Bryon Camilleri never lost sleep because I called him fascist. It’s not going to change now. And yet I feel that the moment his fascist speeches and his fascist conduct go unremarked will be the time when his creed wins.
Consider his remarks yesterday commenting about the draconian laws being introduced in Italy to discourage volunteers from rescuing people drowning in the Mediterranean Sea. He praised the rules underlining their alleged motivation: that the presence of boats operated by non-profit organisations in the water where African migrants risk drowning amounts, in and of itself, as an incentive for illegal migration.
You can spot a fascist argument from miles away even if it is not accompanied by ridiculous gesticulation and military uniforms. They defy logic, they are psychopathically insensitive, they are steeped in racial prejudice, and they replace a state’s obligation to provide security for the people living within its territory with a myth of exclusive territorial entitlement.
Saying that the presence of rescue boats in the Mediterranean Sea is an incentive to illegal migration is like saying the presence of ambulances is an incentive to jump in front of fast cars. Whether provided by ships along the way, or by specialist state or military resources, or by voluntary NGOs, rescue at sea is a worst-case scenario for the people needing it to avoid a watery grave.
Byron Camilleri is suggesting rescue boats are a means of transport, an element in the plan of travellers like the Gatwick Express is part of your plan to get to your meeting in Mayfair. If rescue boats were just another part of the journey, we’d be using them to cruise the Mediterranean instead of the floating megahotels of Costa and MSC.

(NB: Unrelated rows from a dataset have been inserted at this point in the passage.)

{"formula": "scheelite HfGeO₄", "case": "+2.4% equibiaxial strain in (110), other strain components zero", "xc": "PET-OMAD-S (machine-learned potential)", "energy difference ΔE with respect to the unstrained lattice [meV atom⁻¹]": 17.42, "average in-plane stress (σ_xx + σ_yy)/2 (tensile > 0) [GPa]": 10.68}
{"formula": "La2Ni4P3", "sg": "I-4m2", "xc": "PBEsol", "lowest ω_opt(Γ) (< 0 if imaginary) [cm^-1]": 85.26}
{"formula": "orthorhombic Be₂SbN₃", "sg": "Cmc2₁", "xc": "HSE06", "remark": "doubtful: two programs disagree under PBEsol", "avg. NN distance at the Sb site (4 neighbors) [angstrom]": 1.991}
{"formula": "rhombohedral CrLaS₃", "sg": "R-3", "xc": "r2SCAN", "formation energy per atom [eV atom⁻¹]": -1.72}
{"formula": "hexagonal WSe₂", "sg": "P-6m2", "case": "at a pressure of 1 GPa", "xc": "LDA", "hole conductivity effective mass (directional harmonic mean) [m0]": 0.834, "experiment": "WSe2 (1H monolayer, P63/mmc): hole mass = 0.42 m_e (monolayer, doped, scanning SET compressibility)"}
{"formula": "orthorhombic CuLuBaS₃", "sg": "Cmcm", "xc": "WC", "median optical excitation energy [eV]": 5.266}
{"formula": "tetragonal Al₄FeCr₃", "sg": "P4/mmm", "xc": "r2SCAN+rVV10", "remark": "not the ground state", "reflectivity at 589 nm [%]": 48.31, "589 nm refractive index": 3.482, "k at 589 nm": 2.619, "193 nm refractive index": 2.378, "k at 193 nm": 2.001}
{"formula": "trigonal GaSnAgF₆", "sg": "P3", "case": "-0.75% biaxial strain parallel to (0001)", "xc": "r2SCAN+rVV10", "energy difference ΔE with respect to the unstrained lattice [meV atom⁻¹]": 0.846, "average in-plane stress (σ_xx + σ_yy)/2 (tensile > 0) [GPa]": -0.933}
{"formula": "orthorhombic FeNi₃", "sg": "Pmmm", "xc": "r2SCAN-L", "density of states within about 0.2 eV of the Fermi energy [states/eV per atom]": 0.905, "Fermi velocity averaged over the Fermi surface [10⁵ m/s]": 3.010, "spin polarization around the Fermi energy [%]": -67.63, "maximum local spin moment [μB]": 2.824, "structural energy difference relative to the Pm-3m form [meV atom⁻¹]": 35.47, "experiment": "FeNi3 (Pm-3m): ordered moment = 2.75 μB (for Fe, neutron diffraction)"}
{"formula": "Y2Co6Al3B", "sg": "P-6m2", "xc": "LDA", "remark": "doubtful: it includes the strain energy of another functional's geometry", "formation energy per atom [eV atom⁻¹]": -0.41}
{"formula": "cotunnite-type CdF₂", "case": "+3% biaxial strain parallel to (010)", "xc": "SevenNet-l3i5+D3(BJ) (machine-learned potential)", "energy difference ΔE with respect to the unstrained lattice [meV atom⁻¹]": 8.574, "average in-plane stress (σ_xx + σ_yy)/2 (tensile > 0) [GPa]": 3.599}
{"formula": "hexagonal InAs", "sg": "P6₃/mmc", "xc": "optB88-vdW", "density of states within about 0.2 eV of the Fermi energy [states/eV per atom]": 0.409, "Fermi velocity averaged over the Fermi surface [10⁵ m/s]": 7.454}
{"formula": "tetragonal Pt₅Pd₄Fe₄", "sg": "I4/m", "xc": "PET-OMat-S (machine-learned potential)", "Voigt–Reuss–Hill shear modulus [GPa]": 65.19, "VRH Young's modulus [GPa]": 175.0, "single-crystal elastic constant C11 [GPa]": 247.1, "single-crystal elastic constant C12 [GPa]": 164.6, "single-crystal elastic constant C13 [GPa]": 155.1, "single-crystal elastic constant C33 [GPa]": 227.7}
{"formula": "SiGe", "sg": "Pnnm", "case": "on the lattice of SiSn", "xc": "r2SCAN", "remark": "doubtful", "VRH Poisson's ratio": -0.101}
{"formula": "orthorhombic Sn₂ZrHf₅Ge", "sg": "Amm2", "case": "+1.2% uniaxial strain parallel to [010]", "xc": "r2SCAN", "d_max from Zr to its first coordination shell [angstrom]": 3.312, "mean lateral strain ε_lat [%]": -0.366}
{"formula": "triclinic Cu₁₃Pd₂", "sg": "P-1", "xc": "HISS", "calculated band gap [eV]": 0.00}
{"formula": "rhombohedral In₂BaO₄", "sg": "R-3m", "xc": "r2SCAN+rVV10", "formation energy per atom [eV atom⁻¹]": -2.10}
{"formula": "trigonal In₆N₄PAs", "sg": "P3m1", "case": "-1% biaxial strain parallel to (0001)", "xc": "PET-OMAD-S (machine-learned potential)", "mean atomic volume [Å^3/atom]": 18.6}
{"formula": "tetragonal MnCaSb₂", "sg": "P4/nmm", "case": "+1.5% biaxial strain parallel to (001)", "xc": "TASK", "net magnetization [Bohr magnetons per atom]": 0.00}
{"formula": "rhombohedral InSc₂Se", "sg": "R3m", "xc": "rSCAN", "remark": "doubtful: it includes the strain energy of another functional's geometry", "formation energy per atom [eV atom⁻¹]": -1.10}
{"formula": "orthorhombic SnZrPb₂O₆", "sg": "Pmm2", "case": "+2% biaxial strain parallel to (001)", "xc": "r2SCAN", "calculated band gap [eV]": 3.13}
{"formula": "triclinic Ti₃ZrB₂", "sg": "P-1", "xc": "r2SCAN", "formation energy per atom [eV atom⁻¹]": -0.54}
{"formula": "Sc3Sb2Se", "sg": "Immm", "xc": "SG4", "density of states within about 0.2 eV of the Fermi energy [states/eV per atom]": 0.369}
{"formula": "trigonal In₂SeS", "sg": "P-3m1", "xc": "HSE06@PBE", "calculated minimum direct band gap [eV]": 1.315}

It is pointless to remind Byron Camilleri of his claim to socialist thinking. But how do his supporters avoid seeing in these racist arguments the same right-wing logic of people who told them that free health care and sick leave payments was an incentive to get sick, social housing was an incentive to gamble and drink their salaries, and unemployment grants were an incentive to be lazy?
The response to this right-wing rhetoric has always been that people prefer to work rather than to get unemployment benefits and they prefer to work rather than stay at home sick.
Byron Camilleri said, rather obviously, that migrants should not have to resort to people traffickers to travel. Nobody disagrees, except the people traffickers. What is he doing about it, though? What means of safe travel is he (and the rest of Europe) providing to migrants wanting to get here that would remove their need of traffickers and, failing that, to be rescued from drowning by an NGO? Nothing at all.
Understand the implication of saying that rescue provided by volunteers amounts to an incentive to travel by boat by flipping that coin to its negative side. The absence of rescue boats is equivalent to death at sea. It is death at sea that Byron Camilleri presents as his deterrent to migration. Don’t come here or we’ll let you drown.
They will say that’s not what they’re doing. Instead they’re ringing up the Libyan coast guard so they fish the migrants out and drag them back there. Often drowning is preferable to that. Death is often sweeter than slavery. And even if it weren’t they had long before decided to risk their lives to reach their destination in Europe. A Libyan camp is hardly a consolation prize.
For a fascist it makes sense to threaten ‘outsiders’ with death or worse. Fascists have no consideration for the lives and wellbeing of others and in their mind the state is subject to no limitation in pursuit of its policies, of their policies.
Criminalising the civic initiative of volunteers who refuse to stand idly by as their governments allow human beings to drown is fascist. And Byron Camilleri approves.